Portal Technologies v. Yahoo! Inc., 2-11-cv-00440 (TXED January 3, 2013, Order) (Gilstrap, J.).

Friday, January 4, 2013

Spoliation Renders Rambus DRAM Patents Unenforceable . . . Again

On remand after the Court of Appeals vacated the district judge's choice of sanction, the court again sanctioned defendant for spoliation of discovery documents and declared its DRAM patents-in-suit unenforceable. "[T]he deterrent effect of fees and costs or monetary sanctions would be insufficient; the temptation to destroy unfavorable evidence at the outset of high stakes litigation would overshadow the prospect of being sanctioned with paying fees and costs or other monetary sanctions. . . . The deterrent effect of an adverse jury instruction is 'limited in scope' because of the uncertainty as to whether a jury would draw an inference against the spoliator. . . . [An evidentiary sanction] would not be an appropriate remedial measure here because the nature of [defendant's] spoliation has made it impossible to know 'the precise contours of the destroyed materials.'. . . [T]he only appropriate sanction is to hold the patents-in-suit unenforceable against [plaintiff]. [Defendant's] destruction of evidence was of the worst type: intentional, widespread, advantage-seeking, and concealed. . . . Any lesser sanction would, in effect, reward [defendant] for the gamble it took by spoliating and tempt others to do the same."

Micron Technology v. Rambus Inc., 1-00-cv-00792 (DED January 2, 2013, Order) (Robinson, J.).

Thursday, January 3, 2013

No privilege for “business decision about whether and when to unleash . . . patent attorney”

The court granted defendant's motion to compel plaintiff to produce four emails regarding the timing of an infringement claim, rejected plaintiff's claim of privilege, and awarded sanctions. "According to [plaintiff], notwithstanding the facts that no attorney was involved in the discussion, no attorney had provided any input, and in fact, no attorney even had been contacted yet, the discussion still is privileged, apparently because the non-lawyers are talking about talking to their lawyer. This is an alarmingly simplistic view of the privilege. . . . Four senior managers making a business decision about whether and when to unleash their patent attorney (plus a report that the call was made and a message left) doesn’t cut it. . . . Four executives agreeing that they will try to cast a cloud over [a manufacturer's] new launch by getting the patent attorneys involved is not attorney work product."

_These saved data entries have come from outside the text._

Computed values

With ωB97X-D3(BJ), we obtain for the transition state of the gas-phase protolysis MoO2Br2 + (CH3)2NNH2 → MoO2(CH3N(CH3)NH)Br + HBr (singlet path) a length of the developing hydrogen–bromine bond of 1.84 Å and a MBO(H···Br) for the bond being formed of 0.50. Calculations on the transition state of the gas-phase reaction MoO2Br2 + Si(OH)(OSiH3)3 → MoO2(OSi(OSiH3)3)Br + HBr (singlet path; second reactant: a molecular model of a lone silanol; surface modeled: silica) with ωB97X-D3(BJ) yield a length of the developing hydrogen–bromine bond of 1.55 Å and a MBO(H···Br) for the bond being formed of 0.70. Calculations on the transition state of the gas-phase protolysis TiBr4 + HCl → TiBr3Cl + HBr (singlet path) with ωB97X-D3(BJ) yield a length of the developing hydrogen–bromine bond of 1.68 Å and a MBO(H···Br) for the bond being formed of 0.46. Calculations on the TaBr5 + HI → TaBr4I + HBr TS (protolysis, gas phase) (S = 0 pathway) with ωB97X-D3(BJ) yield a length of the developing hydrogen–bromine bond of 1.74 Å and a MBO(H···Br) for the bond being formed of 0.39. With ωB97X-D3(BJ), we obtain for the gas-phase reaction MoO2Br2 + Si(OOH)(OSiH3)3 → MoO2(OOSi(OSiH3)3)Br + HBr (second reactant: a molecular model of a hydroperoxide; surface modeled: silica) a distance between the newly bonded H and Br atoms in the second product of 1.42 Å and a Mayer bond order of the new H-Br bond in the second product of 0.99. With ωB97X-D3(BJ), we obtain for the pre-reaction complex of the gas-phase protolysis TiBr4 + H2O2 → Ti(OOH)Br3 + HBr (spin singlet) a d(H–Br) for the bond formed by the reaction of 2.41 Å and a Mayer bond order (MBO) of the H–Br bond created during the reaction of 0.07. Calculations on the transition-state structure for vapor-phase formation of MoO2(OSiH3)Br and HBr from MoO2Br2 and SiH3OH (singlet path; second reactant: a molecular model of a lone silanol, in its smallest model; surface modeled: silica) with ωB97X-D3(BJ) yield a length of the developing hydrogen–bromine bond of 1.60 Å and a MBO(H···Br) for the bond being formed of 0.65. With ωB97X-D3(BJ), we obtain for the transition state of the gas-phase reaction MoO2Br2 + Si(OH)2(OSiH3)2 → MoO2(OSi(OH)(OSiH3)2)Br + HBr (singlet path; second reactant: a molecular model of a geminal silanol; surface modeled: silica) (remark: another of the model's groups binds in the highest saddle, which may lie too low) a length of the developing hydrogen–bromine bond of 1.55 Å and a MBO(H···Br) for the bond being formed of 0.70. Calculations on a protonolysis intermediate (TiBr4 + N2H4 → Ti(NH2NH)Br3 + HBr, gas phase) (singlet state, with the old H-N and the new Ti-N as its only reacting bonds) with ωB97X-D3(BJ) yield a d(H–Br) for the bond formed by the reaction of 2.09 Å and a Mayer bond order (MBO) of the H–Br bond created during the reaction of 0.29. With ωB97X-D3(BJ), we obtain for the transition state of the gas-phase protolysis MoO2Br2 + CH3CH(CH3)OH → MoO2(CH3CH(CH3)O)Br + HBr (S = 0 pathway) a length of the developing hydrogen–bromine bond of 1.59 Å and a MBO(H···Br) for the bond being formed of 0.66. Calculations on the transition state of the gas-phase silylation TiBr4 + SiH2Cl2 → Ti(SiHCl2)Br3 + HBr (singlet path) with ωB97X-D3(BJ) yield a length of the developing hydrogen–bromine bond of 1.51 Å and a MBO(H···Br) for the bond being formed of 0.64. Calculations on the transition state of the gas-phase silylation TaBr5 + SiHCl3 → Ta(SiCl3)Br4 + HBr (singlet path) with ωB97X-D3(BJ) yield a length of the developing hydrogen–bromine bond of 1.51 Å and a MBO(H···Br) for the bond being formed of 0.67. With ωB97X-D3(BJ), we obtain for the reactant complex of the gas-phase reaction MoO2Br2 + Si(OH)2(OSiH3)2 → MoO2(OSi(OH)(OSiH3)2)Br + HBr (singlet; second reactant: a molecular model of a geminal silanol; surface modeled: silica) a d(H–Br) for the bond formed by the reaction of 2.69 Å and a Mayer bond order (MBO) of the H–Br bond created during the reaction of 0.00. With ωB97X-D3(BJ), we obtain for the pre-reaction complex of the gas-phase protolysis MoO2Br2 + H2O2 → MoO2(OOH)Br + HBr (spin singlet) a d(H–Br) for the bond formed by the reaction of 2.81 Å and a Mayer bond order (MBO) of the H–Br bond created during the reaction of 0.00. Calculations on the TaBr5 + HCOOH → Ta(HCOO)Br4 + HBr TS (protolysis, gas phase) (S = 0 pathway) with ωB97X-D3(BJ) yield a length of the developing hydrogen–bromine bond of 1.43 Å and a MBO(H···Br) for the bond being formed of 0.95.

reaction Mo(PhEt)2(g) + 8 N2H4(g) → Mo(s) + 16 HCN(g) + 18 H2(g), PhEt: ethylbenzene
functional: rev-vdW-DF2
remark: this method missed its lab check, putting depositions too far uphill
E_elec(products) − E_elec(reactants): 19.85 eV
ΔG at 200 °C with each gas at 1 bar: -2.12 eV
ΔG at 300 °C with each gas at 1 bar: -5.66 eV
ΔG at 400 °C with each gas at 1 bar: -9.24 eV

amorphous SiO2 with 4.1 OH per nm², reaction O-H* + GaMe3 → O-GaMe2* + CH4 (GaMe3 = trimethylgallium), 1.45 nm² cell
functional: r2SCAN+rVV10
remark: one patch of a glass that a learned potential made; the slab has a lower form
dTS(H–C) of the bond formed in the reaction: 1.41 Å
dTS(Ga–O) of the bond formed in the reaction: 3.04 Å
dTS(O–H) of the bond cleaved in the reaction: 1.23 Å
dTS(Ga–C) of the bond cleaved in the reaction: 2.15 Å
lower bound on the imaginary frequency of the transition state: 1001 cm-1
zero-point correction to the TS energy referenced to the separated reactants: -0.05 eV

the reaction SiCl3N(C(CH3)(NCH3))(CH3)* → Me-amd* + SiCl3* on Si-terminated CoSi2(111), Me-amd: N,N'-dimethylacetamidinate
functional: optB88-vdW//rev-vdW-DF2
remark: not checked against measurements; a lower, chelated state may have been missed
reaction energy for separately adsorbed reactants and products: -1.17 eV

the gas-phase reaction Hf(CH3)2Cp2 + SiCl(OSiH3)3 → Hf(CH3)Cp2Cl + Si(CH3)(OSiH3)3, second reactant: a molecular model of a chloride; surface modeled: silica
functional: transition-state theory with Eckart tunneling on ωB97M-V//ωB97X-D3(BJ)
remark: not checked against measurements; part of the path wasn't followed, so the barrier may be higher
decadic logarithm of the reaction rate constant in cm³ per molecule per second at 100 °C in the high-pressure limit: -34.4
decadic logarithm of the reaction rate constant in cm³ per molecule per second at 200 °C in the high-pressure limit: -31.0
decadic logarithm of the reaction rate constant in cm³ per molecule per second at 300 °C in the high-pressure limit: -28.8
decadic logarithm of the reaction rate constant in cm³ per molecule per second at 400 °C in the high-pressure limit: -27.2

the reaction SiBr* → Br* + Si* on Si-terminated HfSi(210) (axes b < c < a)
functional: RPBE//rev-vdW-DF2
remark: not checked against measurements
reaction energy for separately adsorbed reactants and products: -0.50 eV

amorphous-phase In2O3, O atom (neighbours In at 2.13 Å (which has 6 O), In at 2.15 Å (5 O), In at 2.18 Å (6 O), In at 2.43 Å (5 O); 3.04 Å from the defect) at an O vacancy (charge +2; the missing O was bonded to 3 In; nearest metals In at 2.1 Å, In at 2.5 Å, In at 3.3 Å, In at 3.4 Å and In at 3.5 Å)
functional: HSE06 ΔSCF on r2SCAN geometries
remark: not checked against measurements; a learned potential made the glass; includes a lasting rearrangement of the glass; without the cell's charged background, about 0.2 eV higher per unit of positive charge
O 1s BE shift vs. mean O BE of the defect-free film: 0.37 eV

beta-Si3N4 [P63/m], C on Si's site next to C on Si's site, charge -2, atom: N with 2 C at 1.45 Å and 1 Si at 1.79 Å, 1.5 Å from the defect
functional: HSE06 ΔSCF on r2SCAN geometries
remark: such values missed their lab check
nitrogen 1s core-electron binding energy minus its value at the same site in the defect-free lattice: -0.12 eV
N 1s XPS chemical shift vs. the mean of all nitrogen sites in the defect-free crystal: -0.02 eV

In-doped m-HfO2 (P21/c), 6.25 cat% In, with 1.56% compensating O vacancies, clamped to the polar phase's (001) plane at -2% biaxial strain, in its own lowest orientation, one quasi-random Hf30In2O63 cell
functional: LDA
remark: not checked against measurements
mean static relative permittivity at constant strain: 16.5
static ε^S33 in the film frame, long axis along the normal and twofold axis in the plane: 14.3
direction-averaged optical permittivity: 4.98
ε_min^S (static, smallest principal value): 14.0
intermediate principal static dielectric constant at constant strain: 17.3
largest principal static dielectric constant at fixed strain: 18.2

zinc-blende GeSi, substitutional In impurity at the Si site, ordered model, charge -1
functional: HSE
on-site IFC of In (isotropic): 11.0 eV/Å²

the gas-phase reaction AlCpCl2 → AlCl2 + Cp
functional: ωB97M-V//PBE0-D3(BJ)
remark: not checked against measurements
reaction enthalpy for bond cleavage at 298 K: 347.5 kJ/mol
Gibbs free energy change of the reaction at 298 K and 1 bar: 291 kJ/mol
Gibbs free energy change of the reaction at 500 K and 1 bar: 253 kJ/mol
Gibbs free energy change of the reaction at 700 K and 1 bar: 216 kJ/mol

borosilicate glass (BSG) with 4 B atoms per 15 Si atoms (Si30B8O72 cell), reaction B-O + NH3 → B-NH2 + H-O of one molecule with one B-O bond, at one 1.37 Å bond picked for a low product, with the attacked B bonded to 3 O, and the leaving O to 2 B at an angle of 130° to the bond
functional: PBE0-D3(BJ) on r2SCAN+rVV10 geometries
remark: the same calculation in r2SCAN+rVV10 missed its lab check on reaction energies; the glass is a bond-switching model
energy of the product minus that of the free molecule plus the empty glass: -0.66 eV

uncovered Ru(0001) compared with a SiOCH surrogate, methylated amorphous SiO2 carrying 2.8 Si-bound CH3 and 1.4 OH per nm², initial uptake of tricarbonyl(2,3-dimethylbutadiene)ruthenium with no inhibitor, precursor at 10 Pa
functional: transition-state theory on rev-vdW-DF2//r2SCAN+rVV10 (no better than guessing on published processes)
remark: this method missed its lab check on sticking probabilities; first steps on ideal surfaces, not a film's selectivity; one patch of a glass that a learned potential made; the slab may have a lower form; this approach missed its lab check on selectivity; uptake on Ru(0001) may be too high; uptake on SiOCH may be too low
log10[uptake rate on Ru(0001) / uptake rate on SiOCH] at 150 °C: 14.3

SiO2/strained-Si0.75Ge0.25(110) (in-plane lattice constant of Si), Si dangling bond (backed by three O) (charge 0; spin moment 1 μB; 4.3 Å into the amorphous SiO2 from the interface; nearest its centre are Si at 0.0 Å, O at 1.6 Å and O at 1.6 Å) in a stack
functional: PBEsol on HSE06 geometries
remark: atoms' shifts narrowly missed their lab check; one small model of the interface
defect-induced initial-state O 1s CLS of a single atom at 3.5 Å from the centre of the defect: 0.01 eV
defect-induced initial-state O 1s binding-energy shift averaged over 2 atoms 3.7 Å from the defect center: 0.01 eV
defect-induced initial-state O 1s CLS of a single atom at 3.8 Å from the centre of the defect: 0.00 eV
defect-induced initial-state O 1s CLS of a single atom at 3.9 Å from the centre of the defect: 0.01 eV
defect-induced initial-state O 1s binding-energy shift averaged over 2 atoms 4.0 Å from the defect center: 0.01 eV
defect-induced initial-state O 1s CLS of a single atom at 4.1 Å from the centre of the defect: 0.00 eV

barium-doped ZrO2 in the polar Pca2_1 phase, Ba on 3.12% of cation sites with compensating V_O on 1.56% of O sites, clamped to the polar phase's (111) plane at +2% biaxial strain, in its own lowest orientation, one quasi-random Zr31BaO63 cell
functional: GGA-PBEsol
remark: not checked against measurements
shortest cell edge in the pseudocubic setting: 5.094 Å
intermediate pseudocubic lattice constant: 5.127 Å
longest pseudocubic lattice parameter: 5.321 Å

RuO(acac) adsorbed on Ru(0001), acac: acetylacetonate
functional: r2SCAN+rVV10//rev-vdW-DF2
remark: the same calculation in rev-vdW-DF2 missed its lab check
formation energy relative to Ru(s), CH4(g), H2O(g) and H2(g): 5.06 eV

amorphous In-Ga oxide (In:Ga = 3:1), In atom (bonded to 6 O; 3.68 Å from the defect) at interstitial H (charge -1; as H on metal; nearest metals In at 1.8 Å, In at 2.0 Å, Ga at 2.4 Å, In at 2.9 Å and In at 3.5 Å)
functional: r²SCAN
remark: not checked against measurements; a learned potential made the glass; usually not the lowest form at this charge; includes a lasting rearrangement of the glass; without the cell's charged background, about 0.2 eV higher per unit of positive charge; with the core hole its sign may differ
initial-state In 1s core-level binding energy shift relative to the In average in the defect-free film: -0.11 eV
initial-state ΔBE(In 1s) vs. the same atom without the defect: -0.20 eV

Pca2_1 HfO2 (101) slab in vacuum (8 cation layers), polar axis c, with 4 H2O taken up on each face per 36 Å² cell
functional: one-shot HSE06 on r2SCAN+rVV10 orbitals and geometries
remark: not checked against measurements; it may have no barrier to the lower form; some molecules are loosely bound and turn easily; sensitive to the arrangement of H; only metastable; the k-mesh can miss a band edge
bulk-referenced electron affinity (positive polarization face): 0.07 eV
electron affinity of the P− face measured from the bulk EC: 2.32 eV

aqueous [Cu(C3H4N2)2]⁺, linear, singlet, ligand bound by 2 ring N, protonated at ring N ×2; ligand, in any protonation state: pyrazole
functional: ωB97M-V/SMD//B3LYP-D4 with 12 explicit outer waters
total charge on the outer waters from IAO population analysis: 0.13 e

SiHMe3 adsorbed on bare NiAl(110), coverage 1.08 per nm², intact
functional: r2SCAN+rVV10
shortest H-Ni bond length between adsorbate and surface: 1.66 Å
largest Δr(Si–H) upon adsorption: 0.053 Å
largest Δr(Si–C) upon adsorption: -0.010 Å

baddeleyite (zirconium(IV) oxide), substitutional Ti impurity at the Zr site, charge +2, spin 1, about C1 symmetry, nucleus: Zr with 7 O at 2.02 to 2.33 Å, 2.33 Å from the atom with the most spin
functional: PBEsol on HSE06 geometries
remark: not checked against measurements; a lower, rearranged state exists
quadrupolar coupling constant of ⁹¹Zr: 25.8 MHz

gaseous Mo(CO)4(N2)⁻, anion of: tetracarbonyl(dinitrogen)molybdenum
functional: ωB97M-V//ωB97X-D3(BJ)
ground-state 2S + 1 value: 2

gaseous BCl2(NEtMe)
functional: PBE0-D3(BJ)
molecular dipole: 3.20 D
energy of the highest-lying occupied molecular orbital: -7.49 eV
calculated HOMO-LUMO separation: 7.20 eV
ZPVE: 312.5 kJ/mol
standard molar entropy S°_m(298 K): 391 J/(mol K)
harmonic IR peak position of the most intense band: 952 cm-1

amorphous InGaZnO4 of low density (5.53 g/cm³), O atom (bonded to 2 In, 1 Ga and 1 Zn at 1.92 to 2.31 Å), defect-free, quenched sample 2
functional: r2SCAN with semicore states
remark: such values missed their lab check; a learned potential made the glass
NQCC C_Q for ¹⁷O: 4.06 MHz

Co (0001) surface, no adsorbates, etch step NF3(g) → 2 F (each on 3 Co) + NF (on 3 Co) (NF3 breaking its N-F bond), 0.84 nm² cell
functional: rev-vdW-DF2//r2SCAN+rVV10
remark: not checked against measurements
adsorption energy before reaction (negative if bound): -0.28 eV
ΔE_rxn (separated reactants → product): -5.63 eV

Out RAGE LLC v. New Archery Products Corporation, 3-11-cv-00701 (WIWD December 28, 2012, Order) (Crocker, M.J.).

Wednesday, January 2, 2013

Mischaracterization and Misapplication of Statute Did Not Warrant Award of Attorneys’ Fees

The court denied defendant's motion for attorneys' fees under 35 U.S.C. § 285 after the PTO and BPAI rejected the claims of the patent-in-suit as invalid because plaintiffs did not engage in litigation misconduct by mischaracterizing and misapplying a statute. "[T]he Court is deeply concerned that Plaintiffs, whether inadvertently or not, both misquoted the statute and erred in applying it to the factual situation of this case. Plaintiffs apologized and admitted their mistake. Plaintiffs also point to [another case] to illustrate that their mischaracterization is not utterly devoid of legal basis. . . . In light of Plaintiffs' reliance on the case law on the topic, the Court concludes that this one instance of mischaracterization, while troubling, is not enough to render the case exceptional."

E-Z-GO, et. al. v. Club Car, Inc., 1-09-cv-00119 (GASD December 27, 2012, Order) (Hall, J.).